A circle is growing, its radius increasing by $4 \mathrm{~mm}$ per second. Find the rate at which the area is changing at the moment when the radius is $26 \mathrm{~mm}$
When the radius is $26 \mathrm{~mm}$, the area is changing at approximately (Round to the nearest thousandth as needed.)

Step 1 ：The area of a circle is given by the formula \(A = \pi r^2\).

Step 2 ：We are given that the radius is increasing at a rate of \(4 \mathrm{~mm/s}\), which we can denote as \(\frac{dr}{dt} = 4 \mathrm{~mm/s}\).

Step 3 ：We are asked to find the rate at which the area is changing, or \(\frac{dA}{dt}\), when the radius is \(26 \mathrm{~mm}\).

Step 4 ：We can find this by differentiating the area formula with respect to time \(t\), and then substituting the given values.

Step 5 ：By differentiating, we get \(\frac{dA}{dt} = 2\pi r \frac{dr}{dt}\).

Step 6 ：Substituting the given values, we get \(\frac{dA}{dt} = 2\pi (26) (4)\).

Step 7 ：This simplifies to \(\frac{dA}{dt} = 208\pi \mathrm{~mm^2/s}\).

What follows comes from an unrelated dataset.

-2.03, 9.77], [-10.79, -6.03, 10.42], [-8.99, -2.91, 10.36], [-8.99, -0.58, 10.99], [-10.79, -4.15, 11.27], [-8.99, -2.71, 12.45], [-10.79, -6.3, 12.75], [-10.79, -4.0, 13.34], [-8.99, -0.83, 13.34], [-8.99, -4.85, 13.93], [-10.79, -2.12, 14.23], [-8.99, -0.67, 15.41], [-10.79, -4.26, 15.71], [-10.79, -1.95, 16.3], [-8.99, -5.11, 16.3], [-8.99, -2.81, 16.89], [-10.79, -0.07, 17.18], [-8.99, -4.95, 18.37], [-10.79, -2.21, 18.66], [-10.79, -6.23, 19.26], [-8.99, -3.07, 19.26], [-8.99, -0.76, 19.85], [-10.79, -4.35, 20.14], [-8.92, -2.91, 21.41], [-10.83, -0.1, 21.72], [-10.72, -4.22, 22.15], [-9.06, -1.03, 22.3], [-8.95, -4.91, 23.08], [-10.78, -2.42, 23.14], [-9.45, -0.7, 24.34], [-10.69, -4.36, 25.11], [-10.79, -2.14, 25.21], [-16.13, 0.88, 25.23], [-8.92, -2.38, 26.31], [-11.57, -0.55, 26.33], [-10.35, 0.58, 37.58], [-7.65, 2.16, 38.21], [-7.65, 2.16, 35.1], [-10.35, 0.58, 34.65], [-10.43, 0.6, 31.56], [-7.75, 2.11, 32.06], [-7.5, 2.34, 29.18], [-10.14, 0.84, 28.52], [-14.54, 1.63, 37.58], [-11.84, 3.21, 38.21], [-11.85, 3.21, 35.1], [-14.54, 1.63, 34.65], [-14.42, 1.76, 31.62], [-11.77, 3.3, 31.78], [-12.16, 3.27, 28.66], [-14.73, 1.52, 28.57], [-11.54, -3.64, 37.58], [-8.85, -2.06, 38.21], [-8.85, -2.06, 35.1], [-11.55, -3.64, 34.65], [-11.47, -3.58, 31.64], [-8.83, -1.99, 31.74], [-8.97, -2.09, 28.59], [-11.62, -3.78, 28.58], [-4.95, 3.74, 37.58], [-13.04, -1.01, 38.21], [-13.04, -1.0, 35.1], [-4.95, 3.74, 34.65], [-5.11, 3.66, 31.67], [-13.08, -1.0, 31.55], [-12.94, -0.99, 27.96], [-4.8, 3.74, 28.67], [-9.15, 4.79, 37.58], [-17.24, 0.05, 38.21], [-17.24, 0.05, 35.1], [-9.15, 4.8, 34.65], [-9.0, 4.82, 31.55], [-17.14, 0.13, 31.79], [-17.47, -0.23, 28.63], [-9.38, 4.66, 28.5], [-6.15, -0.48, 37.58], [-3.45, 1.1, 38.21], [-3.46, 1.11, 35.1], [-6.15, -0.47, 34.65], [-6.1, -0.39, 31.6], [-3.38, 1.12, 31.79], [-3.66, 0.94, 28.63], [-6.37, -0.4, 28.6]], "relaxed_positions_A": [[-5.41, -0.57, 6.59], [-7.19, -4.06, 6.8], [-7.17, -1.75, 7.53], [-12.59, 1.31, 7.42], [-5.39, -2.62, 8.11], [-14.39, 0.11, 8.37], [-12.59, 1.54, 9.5], [-7.19, -2.03, 9.77], [-14.38, 0.29, 10.42], [-5.39, -2.91, 10.36], [-5.39, -0.58, 10.99], [-7.19, -4.15, 11.27], [-5.39, -2.71, 12.45], [-14.38, 0.02, 12.75], [-7.19, -4.0, 13.34], [-5.39, -0.83, 13.34], [-12.59, 1.47, 13.93], [-7.19, -2.12, 14.23], [-5.39, -0.67, 15.41], [-14.38, 2.07, 15.71], [-7.19, -1.95, 16.3], [-12.59, 1.21, 16.3], [-5.39, -2.81, 16.89], [-7.19, -0.07, 17.18], [-12.59, 1.38, 18.37], [-7.19, -2.21, 18.66], [-14.38, 0.09, 19.26], [-5.39, -3.07, 19.26], [-5.39, -0.76, 19.85], [-14.38, 1.97, 20.14], [-5.44, -2.88, 21.35], [-7.26, -0.29, 21.68], [-7.18, -4.11, 22.2], [-5.4, -0.96, 22.34], [-12.64, 1.42, 22.96], [-7.21, -2.3, 23.33], [-5.14, -0.87, 24.49], [-14.41, 1.92, 25.03], [-6.98, -2.19, 25.4], [-12.58, 0.87, 25.17], [-5.19, -3.01, 26.17], [-7.3, -0.23, 25.75], [-1.82, -0.57, 6.59], [-10.79, 2.26, 6.8], [-3.58, -1.75, 7.53], [-8.99, 1.31, 7.42], [-8.98, 3.7, 8.11], [-10.8, 0.11, 8.37], [-8.99, 1.54, 9.5], [-3.59, -2.03, 9.77], [-10.79, 0.29, 10.42], [-8.99, 3.41, 10.36], [-1.8, -0.58, 10.99], [-10.79, 2.17, 11.27], [-8.99, 3.61, 12.45], [-10.79, 0.02, 12.75], [-10.79, 2.33, 13.34], [-1.8, -0.83, 13.34], [-8.99, 1.47, 13.93], [-10.79, 4.21, 14.23], [-1.8, -0.67, 15.41], [-10.79, 2.07, 15.71], [-3.6, -1.95, 16.3], [-8.99, 1.21, 16.3], [-8.99, 3.52, 16.89], [-3.6, -0.07, 17.18], [-8.99, 1.38, 18.37], [-10.79, 4.11, 18.66], [-10.79, 0.09, 19.26], [-8.99, 3.26, 19.26], [-1.8, -0.76, 19.85], [-10.79, 1.97, 20.14], [-8.95, 3.44, 21.34], [-3.51, -0.23, 21.7], [-10.81, 2.08, 22.21], [-1.74, -1.05, 22.35], [-8.98, 1.32, 22.86], [-10.74, 3.93, 23.11], [-1.95, -0.78, 24.5], [-10.78, 1.81, 24.75], [-10.7, 4.0, 25.11], [-8.69, 1.14, 25.1], [-8.89, 3.21, 25.51], [-3.47, 0.69, 26.5], [-16.2, -0.57, 6.59], [-7.19, 2.26, 6.8], [-7.17, 4.58, 7.53], [-5.4, 1.31, 7.42], [-5.39, 3.7, 8.11], [-7.2, 0.11, 8.37], [-5.4, 1.54, 9.5], [-7.19, 4.3, 9.77], [-7.19, 0.29, 10.42], [-5.39, 3.41, 10.36], [-16.18, -0.58, 10.99], [-7.19, 2.17, 11.27], [-5.39, 3.61, 12.45], [-7.19, 0.02, 12.75], [-7.19, 2.33, 13.34], [-16.18, -0.83, 13.34], [-5.39, 1.47, 13.93], [-7.19, 4.21, 14.23], [-16.18, -0.67, 15.41], [-7.19, 2.07, 15.71], [-7.19, 4.37, 16.3], [-5.39, 1.21, 16.3], [-5.39, 3.52, 16.89], [-7.19, 6.25, 17.18], [-5.39, 1.38, 18.37], [-7.19, 4.11, 18.66], [-7.19, 0.09, 19.26], [-5.39, 3.26, 19.26], [-16.18, -0.76, 19.85], [-7.19, 1.97, 20.14], [-5.51, 3.47, 21.31], [-7.17, 6.2, 21.64], [-7.17, 2.21, 22.21], [-16.16, -1.02, 22.16], [-5.4, 1.15, 22.36], [-7.24, 4.1, 23.18], [-16.1, -0.89, 24.24], [-6.92, 1.85, 24.33], [-7.03, 4.09, 25.32], [-5.47, 1.06, 25.65], [-5.24, 3.25, 25.72], [-17.43, -0.45, 26.4], [-12.61, -0.57, 6.59], [-3.59, 2.26, 6.8], [-14.36, -1.75, 7.53], [-1.8, 1.31, 7.42], [-12.58, -2.62, 8.11], [-3.6, 0.11, 8.37], [-1.8, 1.54, 9.5], [-14.38, -2.03, 9.77], [-3.59, 0.29, 10.42], [-12.58, -2.91, 10.36], [-12.58, -0.58, 10.99], [-3.6, 2.17, 11.27], [-12.59, -2.71, 12.45], [-3.6, 0.02, 12.75], [-3.6, 2.33, 13.34], [-12.59, -0.83, 13.34], [-1.8, 1.47, 13.93], [-14.38, -2.12, 14.23], [-12.59, -0.67, 15.41], [-3.6, 2.07, 15.71], [-14.38, -1.95, 16.3], [-1.8, 1.21, 16.3], [-12.59, -2.81, 16.89], [-14.38, -0.07, 17.18], [-1.8, 1.38, 18.37], [-14.38, -2.21, 18.66], [-3.6, 0.09, 19.26], [-12.59, -3.07, 19.26], [-12.59, -0.76, 19.85], [-3.6, 1.97, 20.14], [-12.53, -2.96, 21.3], [-14.38, -0.08, 21.61], [-3.59, 2.03, 22.2], [-12.62, -1.1, 22.12], [-1.71, 1.3, 22.93], [-14.4, -2.31, 22.89], [-12.67, -0.88, 24.1], [-3.76, 1.85, 24.31], [-14.39, -2.17, 24.94], [-2.02, 1.21, 25.12], [-12.72, -3.04, 25.68], [-14.23, -0.49, 26.15], [-9.01, -0.57, 6.59], [-10.79, -4.06, 6.8], [-10.77, -1.75, 7.53], [-8.99, -5.01, 7.42], [-8.98, -2.62, 8.11], [-10.8, -6.21, 8.37], [-8.99, -4.79, 9.5], [-10.78, -2.03, 9.77], [-10.79, -6.03, 10.42], [-8.99, -2.91, 10.36], [-8.99, -0.58, 10.99], [-10.79, -4.15, 11.27], [-8.99, -2.71, 12.45], [-10.79, -6.3, 12.75], [-10.79, -4.0, 13.34], [-8.99, -0.83, 13.34], [-8.99, -4.85, 13.93], [-10.79, -2.12, 14.23], [-8.99, -0.67, 15.41], [-10.79, -4.26, 15.71], [-10.79, -1.95, 16.3], [-8.99, -5.11, 16.3], [-8.99, -2.81, 16.89], [-10.79, -0.07, 17.18], [-8.99, -4.95, 18.37], [-10.79, -2.21, 18.66], [-10.79, -6.23, 19.26], [-8.99, -3.07, 19.26], [-8.99, -0.76, 19.85], [-10.79, -4.35, 20.14], [-8.96, -2.91, 21.36], [-10.82, -0.14, 21.66], [-10.72, -4.22, 22.18], [-9.04, -1.02, 22.33], [-8.94, -4.98, 22.98], [-10.81, -2.42, 23.12], [-9.45, -0.72, 24.32], [-10.69, -4.45, 24.95], [-10.76, -2.17, 25.18], [-16.16, 0.85, 25.24], [-8.95, -2.53, 26.23], [-11.51, -0.63, 26.28], [-10.29, 0.45, 37.58], [-7.6, 2.03, 38.21], [-7.6, 2.03, 35.1], [-10.3, 0.45, 34.65], [-10.28, 0.5, 31.6], [-7.59, 2.03, 31.86], [-7.34, 2.13, 28.76], [-10.1, 0.66, 28.55], [-14.49, 1.5, 37.58], [-11.79, 3.08, 38.21], [-11.8, 3.08, 35.1], [-14.49, 1.51, 34.65], [-14.5, 1.52, 31.6], [-11.79, 3.11, 31.74], [-12.13, 2.99, 28.45], [-14.75, 1.43, 28.57], [-11.49, -3.77, 37.58], [-8.8, -2.19, 38.21], [-8.8, -2.18, 35.1], [-11.49, -3.76, 34.65], [-11.51, -3.77, 31.63], [-8.81, -2.16, 31.73], [-8.81, -2.17, 28.44], [-11.55, -3.79, 28.57], [-4.9, 3.61, 37.58], [-12.99, -1.13, 38.21], [-12.99, -1.13, 35.1], [-4.9, 3.61, 34.65], [-4.94, 3.6, 31.65], [-12.98, -1.1, 31.64], [-12.92, -0.93, 27.94], [-4.7, 3.67, 28.69], [-9.1, 4.66, 37.58], [-17.19, -0.08, 38.21], [-17.19, -0.08, 35.1], [-9.1, 4.67, 34.65], [-9.03, 4.66, 31.52], [-17.18, -0.06, 31.82], [-17.39, -0.3, 28.6], [-9.28, 4.5, 28.46], [-6.1, -0.61, 37.58], [-3.4, 0.97, 38.21], [-3.41, 0.98, 35.1], [-6.1, -0.6, 34.65], [-6.08, -0.57, 31.52], [-3.39, 0.96, 31.86], [-3.49, 0.88, 28.67], [-6.15, -0.61, 28.53]], "largest_force_eV_per_A": 0.078}, "run_times": ["structure search with the learned potential PET-MAD and D3 (258 atoms): 693 s on 16 vCPUs (AMD EPYC).", "r²SCAN+rVV10 potentials and edges of a bulk crystal in our DFT code (6 atoms): 4 s on 16 vCPUs (AMD EPYC).", "HSE06 band edges of a bulk crystal in our DFT code (6 atoms): 6 s on 16 vCPUs (AMD EPYC).", "r²SCAN+rVV10 relaxation of a slab in our DFT code, 3 runs (48 to 258 atoms): 39 to 2,584 s each on 16 vCPUs (AMD EPYC).", "r²SCAN+rVV10 single point of a slab in our DFT code, 2 runs (210 to 258 atoms): 178 to 510 s each on 60 vCPUs (Intel Xeon).", "r²SCAN+rVV10 single point of a slab in our DFT code (48 atoms): 37 s on 16 vCPUs (AMD EPYC)."]}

Step 8 ：Rounding to the nearest thousandth, we get \(\frac{dA}{dt} \approx 653.451 \mathrm{~mm^2/s}\).

Step 9 ：Final Answer: The rate at which the area is changing at the moment when the radius is \(26 \mathrm{~mm}\) is approximately \(\boxed{653.451 \mathrm{~mm^2/s}}\).